Essays

The National Security Case for Breaking Up Big Tech

Sitaraman, Ganesh

"In recent years, scholars, commentators, former tech company founders, and political leaders have made the case for breaking up and regulating big tech companies like Alphabet (the parent company of Google), Facebook, and Amazon. The proposals to break up and regulate big tech companies are specific: Unwind mergers, require tech platforms to separate from businesses that operate on the platform, regulate platforms with nondiscrimination principles drawn from public utilities and public accommodations laws, and adopt privacy regulations. Advocates for breaking up and regulating big tech hold that these companies have become a danger to the economy, society, and democracy.

Opponents of breaking up and regulating big tech have put forward a variety of responses, but among them is the assertion that breaking up big tech is problematic in an era of resurgent great power competition, particularly between the United States and China. This argument takes different forms. Some commentators have argued that the United States and China are in a Cold War­-style arms race over artificial intelligence (AI); big tech, they argue, is needed to win that contest. Alphabet’s former chief, Eric Schmidt, has thus highlighted U.S.-Chinese competition for technology in response to arguments that tech should be broken up. A second argument is that if big American tech companies are broken up and regulated, one consequence will be that the big Chinese tech companies will become dominant globally. Facebook’s Mark Zuckerberg and Sheryl Sandberg have taken this position, with Zuckerberg noting that the Chinese companies “do not share the values that we have.” Even Congressman Ro Khanna and Senator Mark Warner, who have both been critical of big tech companies, have expressed concerns along these lines, namechecking Alibaba, Baidu, and Tencent as potential global powerhouses.

The claim that breaking up and regulating big tech might have consequences for great power competition deserves to be taken seriously. The problem is that upon serious consideration, the national security case against breaking up and regulating big tech is not just weak—it is backwards. Far from being a threat to the United States, breaking up and regulating big tech are necessary to preserve America’s competitiveness, national defense, and democratic freedoms in an era of great power competition.

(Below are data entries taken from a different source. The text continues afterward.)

DFT results

## CaWO4 (space group I41/a)
DFT (r2SCAN) results
total (electronic + ionic) dielectric constant ε_0 for screening of a point charge: 10.3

Crystal, Symmetry, Theory, Width of the hyperbolic region [eV], Interband ε2 averaged over 800–2500 nm
NiNTe, #14, r2SCAN+rVV10, 0.30, 8.9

DFT results

Task: estimate the DFT (LDA) result for the (11-20) surface plane of layered hexagonal AlN (5.0 Å film) (remark: doubtful: it includes the strain energy of another functional's geometry).
Answer: surface energy σ 2.38 J m-2

Q: What does PBE+D3(BJ) give for an atomically thin sheet of SnTi3S8 in P-3m1 (1 layer)?
A: The ΔEf is -1.05 eV/atom.

Q: What does PBEsol+D3 give for AlB3N2P2 in Cm?
A: The effective mass of electrons is 0.73 m0.

Q: What does DFT-PBE give for the neutral point defect v_Nb in NbV2N3 in P-6m2 (24-atom cell, from the pure elements)?
A: The E_form is 3.31 eV.

Task: estimate the DFT (LDA) result for CuAuTe in Cmcm.
Answer: DOS within ~0.2 eV of EF 0.205 states/eV per atom

Q: What does HSE06@PBE give for the (100) surface plane of rutile GeO2 (6.6 Å film)?
A: The ionization energy is 9.82 eV.

Task: estimate the DFT (LDA) result for Sc2Ge2S5 in P-3m1.
Answer: effective mass of electrons 0.35 m0

Q: What does optB88-vdW give for the (110) surface plane of Sn4Ni3 in C2/m (3.9 Å film)?
A: The vacuum work function is 4.34 eV.

Task: estimate the DFT-PBE result for the point defect Sn_In (site 3 of 3) in In3Ag7 in P3m1 (11.1% Sn) (remark: doubtful).
Answer: DOS within ~0.4 eV of EF 0.347 states/eV per atom

Task: estimate the DFT-PBEsol result for Hf substituting for Sb (site 2 of 4) in Sb4S3Te3 in P1 (1 in 12).
Answer: substitution energy -2.53 eV

Q: What does DFT-PBEsol give for the neutral point defect V_Rb in AgPdRb2F6 in I4/mmm (30-atom cell, from the pure elements)?
A: The E_form is 3.75 eV.

Task: estimate the rVV10 result for an atomically thin sheet of MoSeTe in Pnma (2 layers).
Answer: ionization energy 5.05 eV

Q: What does HSE06@PBE give for YSeH in P-6m2?
A: The theoretical energy band gap is 2.30 eV.

Task: estimate the DFT-PBE result for ordered TiGe0.25Si1.75 in C2.
Answer: DOS within ~0.4 eV of EF 0.355 states/eV per atom

Q: What does DFT (LDA) give for InGa3AlBP6 in P1 (remark: doubtful: it includes the strain energy of another functional's geometry)?
A: The ΔEf is -0.33 eV/atom.

Task: estimate the PET-OMat-S+D3(BJ) (machine-learned potential) result for the point defect Sb_Se in SnSSe in P3m1 (under -1.2% of biaxial strain in the (0001) plane, 1 in 9).
Answer: substitution energy 1.67 eV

Computed values

| Compound | Space group | Case | Functional | Remark | Surface energy [J/m2] |
|---|---|---|---|---|---|
| CaCoSi₂ | P2₁/m, #11 | (1 0 1) slab, no spin | DFT-r2SCAN | - | 1.24 |
| cubic Na₂WO₄ | - | (1 0 0) slab, another cut | DFT-r2SCAN | may be polar | 1.40 |
| LuPa₃N₄ | P4/nmm, #129 | (1 1 0) slab | DFT-r2SCAN | - | 1.71 |
| Li3Ti3V5Co8Si8 | Pmm2 | (121) surface, no spin | DFT-r2SCAN | may be polar | 2.54 |
| Mg₁₀Ni₃O₁₆ | Cm, #8 | (1 1 1) slab, no spin | DFT-r2SCAN | may be polar | 1.28 |
| InGa₅(OH)₆F₁₂ | P3̄, #147 | (112̄0) slab | DFT-r2SCAN | - | 0.71 |
| Mg₄Sn₁₁Te₁₆ | P4/mmm, #123 | (0 0 1) slab | r2SCAN+rVV10 | - | 0.33 |
| Tl₂Mg₇Zn₁₅Te₂₄ | P1, #1 | (0 0 1) slab | DFT-r2SCAN | - | 0.28 |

Computed values

ordered Ga$_{0.5}$Al$_{0.5}$P (space group P3m1, #156), (11$\bar{2}$0) surface plane, 3.9 Å film
functional: LAK
valence band maximum below the vacuum level: 6.19 eV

Formula, Space group, System, Method, Calculated band gap [eV], experiment
monoclinic ScZrCoSi2 (001), No. 12, 8.2 Å thick film, HSEsol, 0.00, -
monoclinic Y6Bi5Te (010), No. 12, 6.6 Å thick film, HSE06, 0.00, -
hexagonal Ba3SnN, No. 194, -, HSE06, 0.00, -
monoclinic Ga2Se3S2, No. 8, -, SCAN, 2.23, -
Ti2Ta2NbRu5, P4/mmm, -, HSE06, 0.00, -
tetragonal Li4MgZnCd2As4, No. 121, -, HSE06, 1.32, -
Rb2TeO2F4, -, "(110) thin film, ~10 Å thick ({10-10} of the parent hexagonal lattice)", HISS, 6.08, -
monoclinic Ge4SSe3, No. 11, "two-dimensional structure, 3L", rVV10, 1.11, "GeS0.25Se0.75 (alloy, Pnma): band gap = 1.27 eV (nanostructure, diffuse reflectance)"
NbVRu2, P4/mmm, "(110) surface, 8.2 Å film", HSE06, 0.00, -
monoclinic Ge3Si2C, No. 8, -, HSE06, 0.00, -
Ba2Sr2Pd2Au, R3m, -, GGA-PBEsol, 0.00, -
HgZnS2, -, "(110) thin film, ≈8-Å-thick layer with the outermost S substituted by Se, indices in the ordered crystal's lattice basis", N12-SX, 2.42, -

Formula  Space group  Case  Method  Remark  Result  experiment
monoclinic caustic soda  P2_1/m  +1% biaxial strain parallel to (001)  PBEsol  -  frequency of the lowest Γ-point optical mode (negative values denote imaginary frequencies) -381.2 1/cm; average high-frequency dielectric constant 2.437; static refractive index n(0) averaged over directions 1.561  unstrained NaOH (orthorhombic, Cmcm): refractive index = 1.472 (at 589 nm, greatest principal value)
stannous bromide (SnBr2)  Pnma  keeping the SnCl2 lattice  LDA  -  calculated smallest direct gap 2.480 eV  -
AlCu2InO4  P-3m1  -2.4% biaxial strain parallel to (0001)  PBEsol  without LO-TO splitting  highest optical phonon frequency at Γ 759 1/cm  -
CuP2BiSe6  P-31c  [11-20] axis strained uniaxially by +0.75%  GLLB-SC  -  calculated band gap 1.75 eV  unstrained CuP2BiSe6 (P-31c): band gap = 1.2 eV (powder, 295 K, diffuse reflectance)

First-principles data

BiSb5S9, two-dimensional crystal by WC -> electron affinity 5.21 eV
Hf3ZrSe8, sheet, +6% uniaxial strain along a shortest lattice vector, other dimensions held by PBE -> electron affinity 4.97 eV
tin(IV) sulfide, two-dimensional crystal, biaxial in-plane strain ε = +1% by HSEsol -> electron affinity 5.07 eV
BiSbSeTe2, two-dimensional crystal, biaxial in-plane strain ε = +2% by SCAN -> electron affinity 4.84 eV
PbSb2Te4, two-dimensional crystal by PBEsol -> electron affinity 4.34 eV
ordered PtS0.5Se1.5, two-dimensional crystal, biaxial in-plane strain ε = +2% by PBEsol (remark: doubtful) -> electron affinity 4.36 eV
molybdenum ditelluride, two-dimensional crystal by PBE0@PBE -> electron affinity 3.03 eV
CdPb5O6, two-dimensional crystal, +1% in-plane uniaxial strain perpendicular to the shortest lattice vector by PBEsol (remark: doubtful) -> electron affinity 2.28 eV
ordered W0.5Mo0.5O3, two-dimensional crystal by SCAN (remark: doubtful) -> electron affinity 7.57 eV
silicon phosphide, two-dimensional crystal, biaxial in-plane strain ε = +2% by LDA -> electron affinity 4.37 eV
SnGeSeTe, two-dimensional crystal, +0.8% in-plane uniaxial strain perpendicular to the shortest lattice vector by LDA (remark: doubtful) -> electron affinity 3.56 eV
Sb2S3, sheet by PW91 -> electron affinity 5.26 eV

According to PBEsol, Fe2 La1 P1 Si1 (space group I4mm) has a formation energy of -0.90 eV per atom.

According to HSE06, Hf2RhNi intermetallic (space group P4/mmm) has a formation energy of -0.66 eV per atom.

According to RPA@r²SCAN, Mg1 S1 Se2 Zn2 (space group P3m1) has a formation energy of -0.97 eV per atom.

At the r²SCAN+rVV10 level, Cd1 S1 Te4 Zn4 (space group Imm2) shows a formation energy of -0.60 eV per atom.

According to r²SCAN, the cesium rubidium vanadium phosphide CsRbV2P4 (space group F-43m) has a formation energy of -0.44 eV per atom.

According to HSE06, AuZn intermetallic (space group I41/amd) (remark: doubtful: it includes the strain energy of another functional's geometry) has a formation energy of -0.25 eV per atom. In the lab, AuZn (Pm-3m) shows a formation enthalpy of -46.1 kJ/mol (298 K).

According to r²SCAN+D3(BJ)-ATM, the potassium rubidium copper phosphide KRb2Cu3P2 (space group R-3m) has a formation energy of -0.37 eV per atom.

At the HSE06 level, the strontium magnesium thallium chloride SrMgTl2Cl6 (space group R-3) shows a formation energy of -1.83 eV per atom.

First-principles data

- Sc2Ir3Rh3B4 (P2/m), Ru substituting for Ir (site 1 of 2), 1 in 6: r2SCAN meta-GGA (remark: doubtful) M_tot per cell 1.008 Bohr magnetons
- Cr-Al compound CrAl7 (Fm-3m, no. 225), neutral Cr antisite on the Al site (next to 12 Al), 32-atom simulation cell: HSE06 hybrid DFT (remark: doubtful) M_tot per cell 17.63 Bohr magnetons
- Bi2O2Se (I4/mmm), Zn substituting for Bi, 1 in 10: r2SCAN meta-GGA (remark: doubtful) M_tot per cell 1 Bohr magnetons
- CdHg2SeTe2 (I-4m2, no. 119), Bi on the Te site, 1/10 substitution: r2SCAN+D4 (remark: doubtful) M_tot per cell 0.500 Bohr magnetons, maximum local spin moment 0.102 Bohr magnetons
- In6GaPAs6 (R3m, no. 160), neutral Ga antisite on the As site (site 1 of 6), 42-atom simulation cell: mBEEF (remark: doubtful: the moment doesn't fit the electron count, so bands are partly filled on this k-mesh) M_tot per cell 0.643 Bohr magnetons, maximum local spin moment 0.085 Bohr magnetons
- gallium telluride (Ga2Te5) (I4/m, no. 87), Sc on the Te site (3-fold site), 1/20 substitution: r2SCAN+rVV10 M_tot per cell 1 Bohr magnetons, maximum local spin moment 0.298 Bohr magnetons
- CuCo2O4 (Fd-3m), neutral Co vacancy, 28-atom cell: HSE06 hybrid DFT M_tot per cell 7 Bohr magnetons, maximum local spin moment 0.748 Bohr magnetons
- ordered HfS0.5Se1.5 (P3m1, no. 156), neutral Se vacancy defect (site 2 of 3), 24-atom simulation cell: rev-vdW-DF2 (remark: doubtful: the moment doesn't fit the electron count, so bands are partly filled on this k-mesh) M_tot per cell 1.5 Bohr magnetons, maximum local spin moment 0.221 Bohr magnetons
- ordered Mg0.4Cd0.6S (R3m, no. 160), Ag on the Mg site (site 1 of 2), 1/8 substitution: DFT (PBEsol) (remark: doubtful: the moment doesn't fit the electron count, so bands are partly filled on this k-mesh) M_tot per cell 0.555 Bohr magnetons, maximum local spin moment 0.107 Bohr magnetons
- reidite (ZrSiO4), Au on the Zr site, 25% Au substitution: LAK M_tot per cell 1 Bohr magnetons, maximum local spin moment 0.436 Bohr magnetons
- rhombohedral LaGaO3 (R-3c, no. 167), Nb on the La site, 1/6 substitution: r2SCAN+D3(BJ)-ATM M_tot per cell 2 Bohr magnetons, maximum local spin moment 1.196 Bohr magnetons
- Cd8S5SeTe2 (Pmm2, no. 25), Mn on the Cd site (site 1 of 6), 1/16 substitution: r2SCAN meta-GGA M_tot per cell 5 Bohr magnetons, maximum local spin moment 4.375 Bohr magnetons
- Ga2Al2B3As7 (I-4m2, no. 119), S on the As site (site 1 of 4), 7.14% S substitution: TASK M_tot per cell 0.985 Bohr magnetons, maximum local spin moment 0.371 Bohr magnetons
- SiO2 (P6_322, no. 182), Mg on the Si site, 25% Mg substitution: r2SCAN+D3(BJ) M_tot per cell 2 Bohr magnetons, maximum local spin moment 0.476 Bohr magnetons
- calcium aluminum oxide (CaAl2O4) (P2_1/m, no. 11), C on the O site (site 3 of 4), 12.5% C substitution: PBEsol+SOC M_tot per cell 2 Bohr magnetons, maximum local spin moment 0.740 Bohr magnetons, magnitude of the largest atomic orbital magnetic moment 0.000 Bohr magnetons
- ordered Sr0.5Ca0.5O2 (C2, no. 5), La on the Ca site, 1/9 substitution: r2SCAN+D4 M_tot per cell 1 Bohr magnetons, maximum local spin moment 0.521 Bohr magnetons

DFT (PBEsol) gives Sn2Te5 (100) (space group C2/m, No. 12) (5.8 Å film) a calculated bandgap of 0.79 eV. hybrid DFT (HSE06) gives Ti6CN2 (space group P4_2/mnm, No. 136) (remark: doubtful: it includes the strain energy of another functional's geometry) a formation energy from the elements of -1.22 eV per atom.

Calculated properties

Task: estimate the HSE06 result for a native nitrogen interstitial (N_i) in beta-silicon nitride (No. 176) (charge -2, spin 1/2, about C1 symmetry, nucleus: N with 3 Si at 1.70 to 1.83 Å, 2.3 Å from the atom with the most spin) (remark: this charge is never the stable one).
Answer: ¹⁴N Fermi contact hyperfine constant 6.45 MHz, dipolar hyperfine coupling T of ¹⁴N (A∥ = A_iso + 2T) 5.07 MHz, ¹⁴N quadrupole coupling constant e²qQ/h -2.10 MHz, η 0.23, spin density integrated over the atom's Voronoi cell 0.088 electrons and integrated s spin density inside the atomic PAW sphere 0.003 electrons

Calculated properties

We ran HSE06 hybrid DFT on a Si dangling bond (backed by three Si) with N in place of the Si near the interface of nitrided SiO2 on Si(001) (located in Si, interface 1 at a distance of 1.4 Å) (remark: one site in one model; shallow levels aren't counted) and found that its single stable charge state over the full range of E$_F$ in the Si gap is 0.00 e.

Simulation summary

With r2SCAN ΔSCF on HSE06 geometries, we obtain for a Si atom (bonded to 4 O at 1.61 to 1.63 Å; 4.9 Å from the defect's centre; 5.0 Å into the amorphous SiO2 from the interface) at a Si dangling bond (backed by three O) (charge 0; spin moment 1 μB; 4.3 Å into the amorphous SiO2 from the interface) in a stack of Si(110)–SiO₂ interface (remark: atoms' shifts narrowly missed their lab check; one small model of the interface; the mean of any spin-split line; the frozen core made Si's shifts 12% too large in test molecules; includes this model's interface dipole) a ΔBE(Si 2p) vs. the interior mean of defect-free Si of 4.08 eV. With PBEsol ΔSCF on r2SCAN geometries, we obtain for a defect pair of substitutional arsenic and substitutional selenium in diamond cubic Si (charge +1, atom: Si with 3 Si at 2.33 to 2.35 Å and 1 Se at 2.39 Å, 2.4 Å from the defect) (remark: such values missed their lab check; one k-point can split like atoms by about 0.3 eV; the frozen core may make Si's shifts 10 to 20% too large; less sure, as charge may have moved towards the hole) a change in silicon 2p binding energy from its perfect-crystal value of 0.92 eV.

formula & symmetry & system & method & result \\
\hline
HfMo2N3 & C2/m, monoclinic & - & WC & near-Fermi-level density of states (DOS, window half-width ≈ 0.4 eV) 0.361 states/eV per atom \\
Sc3AlN4 & C2/m & -1.6% biaxial strain in the (001) plane & LDA & cell volume per atom 10.0 Å³/atom \\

HSEsol run on monoclinic ordered GeS0.5Se0.5(0 1 0) slab (Cm), d_slab = 5.8 Å finished: EA = 4.09 eV
r²SCAN+rVV10 run on monoclinic W3S4Se2 (Cm), sheet, number of layers: 1 (remark: doubtful) finished: EA = 3.99 eV
HSE06@PBE run on cubic SrF2(1 1 0) slab, d_slab = 8.2 Å finished: EA = 0.83 eV
DFT-PBEsol run on orthorhombic Mg3SSeTe(1 0 0) slab (Imm2), d_slab = 10.7 Å finished: EA = 3.46 eV
DFT-PBE run on Ga6Te3Se2S, sheet (remark: doubtful) finished: EA = 4.07 eV
DFT-PBEsol run on wurtzite GaAs(11-20) slab (P6_3mc), d_slab = 4.0 Å finished: EA = 3.78 eV; vs measured: GaAs (F-43m): electron affinity 4 eV
HSE06@PBE run on monoclinic CdPb3Te4(1 0 0) slab (C2/m), d_slab = 14.6 Å finished: EA = 3.19 eV
DFT (r2SCAN) run on MgO, (001) film, about 8 Å thick finished: EA = 1.20 eV
vdW-DF-C09 run on cuprite Cu2O(1 1 1) slab, d_slab = 7.5 Å finished: EA = 4.37 eV; vs measured: Cu2O (cuprite, Pn-3m): electron affinity 3.3 eV (approximate)
RPBE run on As2Se3, neutral Se_{As} defect in a sheet, 30-atom host supercell (remark: doubtful) finished: EA = 4.07 eV
DFT-PBE run on monoclinic Al4As3F3(0 1 0) slab (Cm), d_slab = 7.9 Å finished: EA = 3.79 eV
HSE06@PBE run on MoTe2, sheet finished: EA = 3.26 eV
r²SCAN+D4 run on BeCl2 (P-3m1), sheet, 1 layer finished: EA = 1.43 eV
DFT-PBE run on rhombohedral ordered GaP0.5As0.25Sb0.25(11-20) slab (R3m), d_slab = 6.1 Å finished: EA = 4.73 eV
DFT-PBE run on tetragonal GaIn2P3(1 0 0) slab (I-4m2), d_slab = 4.0 Å finished: EA = 3.63 eV
HSE06@PBE run on GeSi2 (Imma), (010) surface, 17.5 Å film, hydrogen-capped finished: EA = 3.45 eV
DFT (LDA) run on NaScSi2O6 (C2/c), (001) surface, 5.1 Å film finished: EA = 3.60 eV
DFT-PBE run on rhombohedral ordered YSc0.5Al0.5N2(11-20) slab (R3m), d_slab = 6.6 Å finished: EA = 2.00 eV
optB86b-vdW run on monoclinic MoW2S3Se3 (Cm), sheet, number of layers: 1 (remark: doubtful) finished: EA = 3.75 eV
PBE+D3(BJ) run on alpha-SnO, sheet, 4-layer stack finished: EA = 3.96 eV; vs measured: SnO (P4/nmm): electron affinity 3.8 eV (printed film about 4 nm thick, UPS)
DFT (LDA) run on trigonal ordered HgS0.5Se0.5(11-20) slab (P3m1), d_slab = 6.4 Å finished: EA = 4.71 eV
HSE06@PBE run on orthorhombic MgGeAs2(0 1 0) slab (Pna2_1), d_slab = 4.2 Å finished: EA = 3.85 eV
DFT (LDA) run on HfTiO4 (P-421m), (100) surface, 7.0 Å film finished: EA = 5.22 eV
DFT-PBE run on LaB6 (Pm-3m), (111) surface, 4.8 Å film finished: EA = 3.99 eV
hybrid DFT (HSE06) run on hexagonal ZnPbTe2 (P6_3mc), sheet, 3-layer stack (remark: doubtful) finished: EA = 4.02 eV
DFT-PBE run on BiSb3Se2Te4, sheet finished: EA = 4.52 eV
HSEsol run on lonsdaleite Ge(11-20) slab, slab thickness 8.0 Å, H-passivated finished: EA = 3.06 eV
r²SCAN+rVV10 run on CuPt-ordered GaAlAs2 (R3m), (11-20) surface, 8.0 Å film finished: EA = 4.08 eV
DFT-PBE run on monoclinic SnSi2(1 0 0) slab (C2/m), slab thickness 12.3 Å, H-passivated finished: EA = 3.86 eV
DFT (r2SCAN) run on zinc blende GaP(1 1 0) slab, d_slab = 15.4 Å finished: EA = 4.16 eV; vs measured: electron affinity 3.45 eV (single crystal, (110) face, cleaved surface, approximate preliminary value, photoemission)
rSCAN run on wurtzite AlP (P63mc), (11-20) surface, 11.7 Å film finished: EA = 3.91 eV
DFT-PBEsol run on monoclinic ordered Ge0.75Sn0.25(1 1 0) slab (C2/m), slab thickness 4.0 Å, H-passivated finished: EA = 3.23 eV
Compound	Space group	Case	Theory	Remark	Result	expt.
Sc6FeSb2	#189	(21-30) surface	r²SCAN	-	surface formation energy 1.11 J m-2	-
Hf4WN4	#87	(310) surface	r²SCAN	-	WF 2.73 eV	-
Ag2GaAlS4	#82	(110) surface	r²SCAN+rVV10	-	surface formation energy 0.65 J m-2	-
Pt8In2P	#123	(113) surface	r²SCAN	-	WF 5.04 eV	-
SrLa2Mn6Ge6	#139	-	r²SCAN, harmonic	-	minimum optical phonon frequency at q = 0 (r2SCAN, imaginary given as negative) 54 cm-1; r2SCAN maximum zone-center phonon frequency without the nonanalytic correction 235 cm-1; minimum r2SCAN phonon frequency at cell-doubling zone-boundary points (negative if imaginary) 29 cm-1; wavenumber of the largest imaginary mode at the r²SCAN level (written as negative, 0 if absent) 0 cm-1; r²SCAN maximum phonon frequency ω_max 238 cm-1; average phonon frequency ⟨ω⟩ calculated with r2SCAN 155 cm-1	-
La2IrAu	#11	-	r²SCAN	-	second-highest principal plasma energy divided by the highest 0.95; flat-surface absorptance averaged over the solar spectrum 47 %; visible light transmittance of a film 10 nm thick 25 %; plasmonic quality factor −ε1/ε2 at 350 nm 0.232; reflectivity R(λ = 350 nm) 53 %; absolute reflectance anisotropy between polarizations at 350 nm 8 points	-
Sr2Bi4Ti5O18	Aea2	-	r²SCAN, on the structure from HSE06	-	high-frequency dielectric constant calculated with r2SCAN 5.77	-
InSn2Br5	I4/mcm	-	DD-r²SCANH with spin-orbit coupling	-	calculated energy band gap 3.16 eV	-
Sr3Sn2O7	Cmc21	temperature: 300	HSE06	-	lattice thermal cond. κ_latt ∥ c (T = 300 K, HSE06, Boltzmann eq.) 3.09 W/(m K)	-
NiGeTeO6	#149	-	r²SCAN+U	-	G 82 GPa; E-modulus 211 GPa	-
FeVMoO7	#2	-	r²SCAN+U	-	thermal-conductivity-weighted median phonon mean free path Λ50 at room temperature (Boltzmann transport, r2SCAN with Hubbard U) 1.8 nm; r2SCAN+U BTE 4ph share of heat-carrying phonon scattering at room temperature 36.1 %	-
lutetium arsenate	#141	-	r²SCAN	without LO-TO splitting	maximum zone-center phonon frequency (no LO-TO splitting) 890 cm-1	highest zone-centre phonon = 905 cm⁻¹ (polarised Raman)
KAsTeO6	#74	treated as non-magnetic	r²SCAN	-	D_calc 4.82 g/cc; E_coh 3.93 eV atom⁻¹	-
Cr2UO6	#162	-	Boltzmann equation in r²SCAN+U	-	proportion of κ_lat due to intermode phonon tunnelling at room temperature (Boltzmann transport, r²SCAN+U) 0.92 %; mean phonon Γ/ω at room temperature (r2SCAN+U BTE) 0.68 %	-
Ta4N5	#87	-	LDA	-	D_calc 13.55 g/cc; decomposition energy ΔEd (compound minus competing phases) 32 meV per atom; DOS(EF) 0.17 per eV per atom	-
CuAu-ordered GaAlAs2	P-4m2	temperature: 300	Boltzmann equation in r²SCAN	-	isotropic average of the lattice thermal conductivity at room temperature at the r2SCAN level 43.05 W/(m K); worst-direction phonon thermal conductivity kph at room temperature (Boltzmann transport, r2SCAN) 38.75 W/(m K); κL anisotropy (max/min) at room temperature from the r²SCAN phonon BTE 1.17; average relative linewidth ⟨Γ/ω⟩ at room temperature from the r2SCAN phonon Boltzmann equation 0.33 %; relative coherence contribution to the lattice thermal conductivity at room temperature (BTE, r2SCAN) 0.07 %	Al0.5Ga0.5As (alloy, F-43m): thermal conductivity = 11 W/(m K) (alloy)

First, big tech companies are not competing with China in some kind of new Cold War arms race; rather, many are integrated with China, seeking to expand further into China, and cooperating with Chinese companies and (by extension) likely with the Chinese government. Big tech’s integration with China thus supports the rise and export of digital authoritarianism; deepens economic dependence that can be used as leverage against the United States in future geopolitical moments; forces companies to self-censor and contort their preferences to serve Chinese censors and officials; and makes profit-seeking corporations and their lobbyists less trustworthy in advocating for the interests of the United States in Washington, D.C. Second, in an era of great power competition, innovation and a strong defense industrial base are essential. But relying on a small number of big tech companies (and, in particular, failing to enforce antitrust laws and regulate the sector) means less competition—and that in turn means less innovation, particularly when compared with a system of robust competition and public investment in research and development. Concentration in the tech sector also weakens the defense industrial base by making the government dependent on a small number of contractors and redirecting taxpayer dollars from research to monopoly profits. Taking into account all of these dynamics, national security arguments do not favor protecting big tech companies from competition and regulation. American national security would be strengthened by breaking up and regulating big tech companies."